#### To do
Report every line of the records that includes the word "OMAD".

#### Saved entries
----
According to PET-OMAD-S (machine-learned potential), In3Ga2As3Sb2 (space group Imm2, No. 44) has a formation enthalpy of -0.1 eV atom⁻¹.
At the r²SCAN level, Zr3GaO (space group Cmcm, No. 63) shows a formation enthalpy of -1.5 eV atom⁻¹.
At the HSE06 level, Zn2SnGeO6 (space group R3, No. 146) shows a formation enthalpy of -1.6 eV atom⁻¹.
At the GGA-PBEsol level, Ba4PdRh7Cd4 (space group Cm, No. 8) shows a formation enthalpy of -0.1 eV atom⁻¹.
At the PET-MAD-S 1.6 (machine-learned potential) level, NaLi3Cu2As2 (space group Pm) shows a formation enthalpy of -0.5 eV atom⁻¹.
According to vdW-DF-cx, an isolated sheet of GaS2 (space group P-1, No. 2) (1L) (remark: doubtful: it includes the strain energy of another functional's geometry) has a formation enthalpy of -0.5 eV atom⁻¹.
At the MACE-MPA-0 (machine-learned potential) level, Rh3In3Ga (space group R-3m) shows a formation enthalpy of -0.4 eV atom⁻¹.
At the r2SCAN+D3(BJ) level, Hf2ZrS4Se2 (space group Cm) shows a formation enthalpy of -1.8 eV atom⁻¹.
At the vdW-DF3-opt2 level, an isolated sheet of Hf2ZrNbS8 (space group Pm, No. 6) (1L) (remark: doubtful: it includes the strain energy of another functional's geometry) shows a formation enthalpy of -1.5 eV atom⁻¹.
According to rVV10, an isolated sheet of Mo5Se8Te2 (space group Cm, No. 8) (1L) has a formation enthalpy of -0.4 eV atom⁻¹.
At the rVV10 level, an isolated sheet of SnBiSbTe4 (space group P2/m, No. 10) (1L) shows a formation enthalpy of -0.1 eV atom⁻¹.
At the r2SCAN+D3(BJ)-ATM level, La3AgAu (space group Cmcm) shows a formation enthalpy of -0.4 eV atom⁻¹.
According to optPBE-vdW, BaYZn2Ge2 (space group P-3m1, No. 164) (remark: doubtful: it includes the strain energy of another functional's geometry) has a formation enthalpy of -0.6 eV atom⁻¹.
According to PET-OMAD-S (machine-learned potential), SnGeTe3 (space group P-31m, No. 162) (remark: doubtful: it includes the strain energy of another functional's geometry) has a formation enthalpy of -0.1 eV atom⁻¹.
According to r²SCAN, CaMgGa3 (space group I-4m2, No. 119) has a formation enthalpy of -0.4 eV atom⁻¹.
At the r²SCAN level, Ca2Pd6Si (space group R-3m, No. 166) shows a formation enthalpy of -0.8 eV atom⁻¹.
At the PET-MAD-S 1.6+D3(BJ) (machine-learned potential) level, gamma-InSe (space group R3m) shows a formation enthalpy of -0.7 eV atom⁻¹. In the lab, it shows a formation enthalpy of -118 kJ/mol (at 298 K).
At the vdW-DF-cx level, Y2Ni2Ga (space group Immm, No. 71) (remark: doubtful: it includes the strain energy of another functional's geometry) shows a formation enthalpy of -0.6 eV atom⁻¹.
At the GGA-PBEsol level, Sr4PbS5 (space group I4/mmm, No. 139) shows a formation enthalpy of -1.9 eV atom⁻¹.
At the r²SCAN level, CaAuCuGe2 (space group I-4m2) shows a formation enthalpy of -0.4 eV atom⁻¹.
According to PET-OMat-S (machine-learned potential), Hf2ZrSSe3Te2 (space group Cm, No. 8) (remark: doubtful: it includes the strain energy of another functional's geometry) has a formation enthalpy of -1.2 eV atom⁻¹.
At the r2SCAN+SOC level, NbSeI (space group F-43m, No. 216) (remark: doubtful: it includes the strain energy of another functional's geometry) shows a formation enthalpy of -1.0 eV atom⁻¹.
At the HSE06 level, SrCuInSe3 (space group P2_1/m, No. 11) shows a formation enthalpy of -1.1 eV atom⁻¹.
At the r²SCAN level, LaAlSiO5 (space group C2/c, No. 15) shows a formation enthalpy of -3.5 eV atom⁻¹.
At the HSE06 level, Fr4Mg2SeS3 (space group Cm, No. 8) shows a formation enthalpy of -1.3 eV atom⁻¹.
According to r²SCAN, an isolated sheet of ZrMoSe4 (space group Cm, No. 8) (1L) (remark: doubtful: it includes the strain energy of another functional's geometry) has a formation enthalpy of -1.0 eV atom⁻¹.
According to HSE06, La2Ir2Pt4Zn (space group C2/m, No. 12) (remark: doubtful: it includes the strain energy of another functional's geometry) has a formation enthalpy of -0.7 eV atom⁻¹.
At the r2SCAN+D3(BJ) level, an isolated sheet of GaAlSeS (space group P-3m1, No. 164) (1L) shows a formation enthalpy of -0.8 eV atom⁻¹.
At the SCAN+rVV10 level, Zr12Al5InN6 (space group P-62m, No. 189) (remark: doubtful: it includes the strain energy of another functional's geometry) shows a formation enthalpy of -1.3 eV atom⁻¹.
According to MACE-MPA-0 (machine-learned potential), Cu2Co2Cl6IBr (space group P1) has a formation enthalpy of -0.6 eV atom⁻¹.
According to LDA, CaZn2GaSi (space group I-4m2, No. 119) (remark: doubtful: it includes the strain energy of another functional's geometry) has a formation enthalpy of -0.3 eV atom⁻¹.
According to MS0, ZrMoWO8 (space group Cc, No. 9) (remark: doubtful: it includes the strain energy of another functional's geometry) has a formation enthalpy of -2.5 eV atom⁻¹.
----
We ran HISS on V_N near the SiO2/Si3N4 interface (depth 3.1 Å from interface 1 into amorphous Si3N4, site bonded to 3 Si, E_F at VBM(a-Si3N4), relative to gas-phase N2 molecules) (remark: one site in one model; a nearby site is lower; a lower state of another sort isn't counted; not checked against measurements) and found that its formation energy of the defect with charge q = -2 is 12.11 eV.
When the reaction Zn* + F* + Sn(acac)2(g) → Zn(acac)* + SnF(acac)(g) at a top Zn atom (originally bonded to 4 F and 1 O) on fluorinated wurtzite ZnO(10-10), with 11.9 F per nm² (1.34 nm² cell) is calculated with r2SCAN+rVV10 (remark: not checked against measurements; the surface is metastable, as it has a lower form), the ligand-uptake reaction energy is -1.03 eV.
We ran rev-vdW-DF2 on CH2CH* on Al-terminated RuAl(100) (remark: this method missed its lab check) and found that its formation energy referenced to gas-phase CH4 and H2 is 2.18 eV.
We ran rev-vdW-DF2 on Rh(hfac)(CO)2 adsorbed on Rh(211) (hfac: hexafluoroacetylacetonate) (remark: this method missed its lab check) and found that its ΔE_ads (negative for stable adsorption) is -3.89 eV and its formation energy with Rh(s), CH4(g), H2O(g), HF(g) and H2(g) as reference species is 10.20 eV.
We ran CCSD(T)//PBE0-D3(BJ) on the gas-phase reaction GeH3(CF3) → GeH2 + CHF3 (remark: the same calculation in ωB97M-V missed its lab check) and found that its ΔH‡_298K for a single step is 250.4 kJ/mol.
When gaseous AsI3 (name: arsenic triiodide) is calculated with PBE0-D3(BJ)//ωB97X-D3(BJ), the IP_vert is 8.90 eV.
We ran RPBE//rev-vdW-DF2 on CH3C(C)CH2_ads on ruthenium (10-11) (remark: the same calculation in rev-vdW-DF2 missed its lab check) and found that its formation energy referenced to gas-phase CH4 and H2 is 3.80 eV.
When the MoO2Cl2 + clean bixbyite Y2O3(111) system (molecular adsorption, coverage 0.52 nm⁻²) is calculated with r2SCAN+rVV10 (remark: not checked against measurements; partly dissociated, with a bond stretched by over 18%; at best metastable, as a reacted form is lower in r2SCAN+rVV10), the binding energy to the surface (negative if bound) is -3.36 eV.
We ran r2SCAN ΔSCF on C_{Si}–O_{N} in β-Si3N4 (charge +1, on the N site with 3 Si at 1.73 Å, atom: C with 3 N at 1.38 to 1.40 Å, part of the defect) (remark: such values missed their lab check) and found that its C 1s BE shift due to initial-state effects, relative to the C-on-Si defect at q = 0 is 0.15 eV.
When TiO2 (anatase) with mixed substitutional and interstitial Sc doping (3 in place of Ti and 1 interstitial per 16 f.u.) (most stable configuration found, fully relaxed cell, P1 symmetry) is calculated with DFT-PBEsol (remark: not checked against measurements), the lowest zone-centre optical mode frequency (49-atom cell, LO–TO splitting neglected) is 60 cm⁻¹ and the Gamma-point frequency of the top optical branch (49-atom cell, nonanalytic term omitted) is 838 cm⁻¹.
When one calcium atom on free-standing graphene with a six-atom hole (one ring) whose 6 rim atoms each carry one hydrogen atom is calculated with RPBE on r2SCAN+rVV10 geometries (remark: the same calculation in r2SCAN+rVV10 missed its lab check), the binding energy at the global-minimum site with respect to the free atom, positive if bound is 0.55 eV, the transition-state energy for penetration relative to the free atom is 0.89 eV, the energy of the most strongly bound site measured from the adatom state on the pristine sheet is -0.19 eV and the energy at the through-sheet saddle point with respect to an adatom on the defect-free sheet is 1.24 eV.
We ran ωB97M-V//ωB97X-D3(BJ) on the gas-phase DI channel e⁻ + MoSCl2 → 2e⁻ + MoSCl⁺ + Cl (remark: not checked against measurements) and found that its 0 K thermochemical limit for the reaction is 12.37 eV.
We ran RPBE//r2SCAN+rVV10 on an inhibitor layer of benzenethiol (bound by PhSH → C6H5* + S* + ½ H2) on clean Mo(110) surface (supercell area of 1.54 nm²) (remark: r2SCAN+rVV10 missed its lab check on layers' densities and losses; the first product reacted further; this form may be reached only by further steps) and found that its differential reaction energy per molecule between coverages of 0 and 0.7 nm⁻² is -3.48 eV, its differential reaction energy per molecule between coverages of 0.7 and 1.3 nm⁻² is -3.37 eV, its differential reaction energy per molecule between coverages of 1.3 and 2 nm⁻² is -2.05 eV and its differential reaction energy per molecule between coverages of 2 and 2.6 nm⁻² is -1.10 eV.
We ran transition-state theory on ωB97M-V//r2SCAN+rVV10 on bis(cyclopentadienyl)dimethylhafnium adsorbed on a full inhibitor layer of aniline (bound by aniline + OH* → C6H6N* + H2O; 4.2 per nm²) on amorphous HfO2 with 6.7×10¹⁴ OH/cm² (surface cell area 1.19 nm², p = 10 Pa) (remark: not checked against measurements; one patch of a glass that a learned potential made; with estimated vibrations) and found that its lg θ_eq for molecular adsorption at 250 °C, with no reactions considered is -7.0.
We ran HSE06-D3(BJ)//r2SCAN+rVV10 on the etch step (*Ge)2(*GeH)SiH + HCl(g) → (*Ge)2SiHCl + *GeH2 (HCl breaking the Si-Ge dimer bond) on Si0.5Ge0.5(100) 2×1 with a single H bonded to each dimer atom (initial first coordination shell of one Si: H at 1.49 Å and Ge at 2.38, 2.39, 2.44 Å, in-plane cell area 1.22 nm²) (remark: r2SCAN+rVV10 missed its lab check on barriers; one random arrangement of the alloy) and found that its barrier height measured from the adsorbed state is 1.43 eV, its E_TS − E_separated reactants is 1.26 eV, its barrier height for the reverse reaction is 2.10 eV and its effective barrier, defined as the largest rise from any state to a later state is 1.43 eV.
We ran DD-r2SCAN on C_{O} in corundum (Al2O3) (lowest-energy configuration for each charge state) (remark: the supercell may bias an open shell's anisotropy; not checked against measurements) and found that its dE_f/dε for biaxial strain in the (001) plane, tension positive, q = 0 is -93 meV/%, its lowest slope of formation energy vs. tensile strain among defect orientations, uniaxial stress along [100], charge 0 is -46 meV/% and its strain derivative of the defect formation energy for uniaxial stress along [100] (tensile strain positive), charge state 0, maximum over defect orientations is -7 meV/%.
----
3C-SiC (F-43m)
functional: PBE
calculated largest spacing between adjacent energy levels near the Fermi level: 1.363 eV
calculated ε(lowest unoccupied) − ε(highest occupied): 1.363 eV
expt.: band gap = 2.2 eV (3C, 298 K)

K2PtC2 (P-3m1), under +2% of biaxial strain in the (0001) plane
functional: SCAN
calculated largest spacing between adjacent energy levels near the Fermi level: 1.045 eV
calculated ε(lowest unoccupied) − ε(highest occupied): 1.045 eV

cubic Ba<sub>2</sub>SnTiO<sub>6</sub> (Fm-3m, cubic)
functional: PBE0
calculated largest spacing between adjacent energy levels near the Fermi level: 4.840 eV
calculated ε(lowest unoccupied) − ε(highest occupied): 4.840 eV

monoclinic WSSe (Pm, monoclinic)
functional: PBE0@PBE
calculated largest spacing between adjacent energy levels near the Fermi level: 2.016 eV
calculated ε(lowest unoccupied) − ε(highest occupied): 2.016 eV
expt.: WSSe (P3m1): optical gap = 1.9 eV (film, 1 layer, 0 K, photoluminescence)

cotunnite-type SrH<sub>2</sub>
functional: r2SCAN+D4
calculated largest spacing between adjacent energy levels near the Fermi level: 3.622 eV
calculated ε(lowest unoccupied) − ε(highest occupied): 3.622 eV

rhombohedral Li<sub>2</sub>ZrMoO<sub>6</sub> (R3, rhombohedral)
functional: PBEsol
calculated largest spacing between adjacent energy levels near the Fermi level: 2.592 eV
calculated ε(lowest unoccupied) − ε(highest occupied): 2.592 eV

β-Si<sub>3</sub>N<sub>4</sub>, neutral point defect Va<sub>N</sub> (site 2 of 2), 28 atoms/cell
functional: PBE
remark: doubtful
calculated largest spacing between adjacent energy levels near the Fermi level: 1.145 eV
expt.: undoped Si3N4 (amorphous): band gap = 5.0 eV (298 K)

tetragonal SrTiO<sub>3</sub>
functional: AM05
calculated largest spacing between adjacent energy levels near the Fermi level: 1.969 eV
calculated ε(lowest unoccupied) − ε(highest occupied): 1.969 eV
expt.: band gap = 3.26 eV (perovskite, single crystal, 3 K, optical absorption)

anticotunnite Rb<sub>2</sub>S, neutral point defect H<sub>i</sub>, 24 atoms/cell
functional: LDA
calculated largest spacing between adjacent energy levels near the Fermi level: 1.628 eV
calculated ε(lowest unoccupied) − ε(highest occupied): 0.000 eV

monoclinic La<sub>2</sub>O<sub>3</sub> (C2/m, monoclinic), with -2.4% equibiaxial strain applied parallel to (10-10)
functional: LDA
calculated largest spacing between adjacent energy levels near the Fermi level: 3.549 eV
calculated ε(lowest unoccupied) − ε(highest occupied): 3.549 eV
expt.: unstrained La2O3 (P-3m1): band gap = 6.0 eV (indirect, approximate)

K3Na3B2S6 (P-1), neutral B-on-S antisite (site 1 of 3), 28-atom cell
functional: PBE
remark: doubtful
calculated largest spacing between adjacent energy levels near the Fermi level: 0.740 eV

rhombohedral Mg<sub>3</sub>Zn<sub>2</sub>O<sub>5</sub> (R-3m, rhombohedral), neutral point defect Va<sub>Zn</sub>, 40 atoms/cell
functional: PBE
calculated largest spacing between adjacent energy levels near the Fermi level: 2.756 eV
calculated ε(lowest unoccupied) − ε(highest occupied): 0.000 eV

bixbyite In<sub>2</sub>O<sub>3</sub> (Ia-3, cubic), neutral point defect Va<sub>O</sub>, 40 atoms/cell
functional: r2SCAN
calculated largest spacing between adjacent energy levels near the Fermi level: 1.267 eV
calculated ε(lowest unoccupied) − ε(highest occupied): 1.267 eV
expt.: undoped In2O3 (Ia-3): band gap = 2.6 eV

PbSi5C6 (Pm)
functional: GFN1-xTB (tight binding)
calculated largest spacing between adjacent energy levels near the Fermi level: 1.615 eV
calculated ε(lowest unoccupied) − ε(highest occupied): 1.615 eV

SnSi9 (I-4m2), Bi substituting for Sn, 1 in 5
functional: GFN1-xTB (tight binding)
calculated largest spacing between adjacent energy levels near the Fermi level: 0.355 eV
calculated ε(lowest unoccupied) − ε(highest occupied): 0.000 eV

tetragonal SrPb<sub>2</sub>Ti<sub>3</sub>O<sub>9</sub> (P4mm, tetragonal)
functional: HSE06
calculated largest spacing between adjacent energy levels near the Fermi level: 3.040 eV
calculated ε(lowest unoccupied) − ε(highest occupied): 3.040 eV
----
#### Answer space
According to PET-OMAD-S (machine-learned potential), In3Ga2As3Sb2 (space group Imm2, No. 44) has a formation enthalpy of -0.1 eV atom⁻¹.
According to PET-OMAD-S (machine-learned potential), SnGeTe3 (space group P-31m, No. 162) (remark: doubtful: it includes the strain energy of another functional's geometry) has a formation enthalpy of -0.1 eV atom⁻¹.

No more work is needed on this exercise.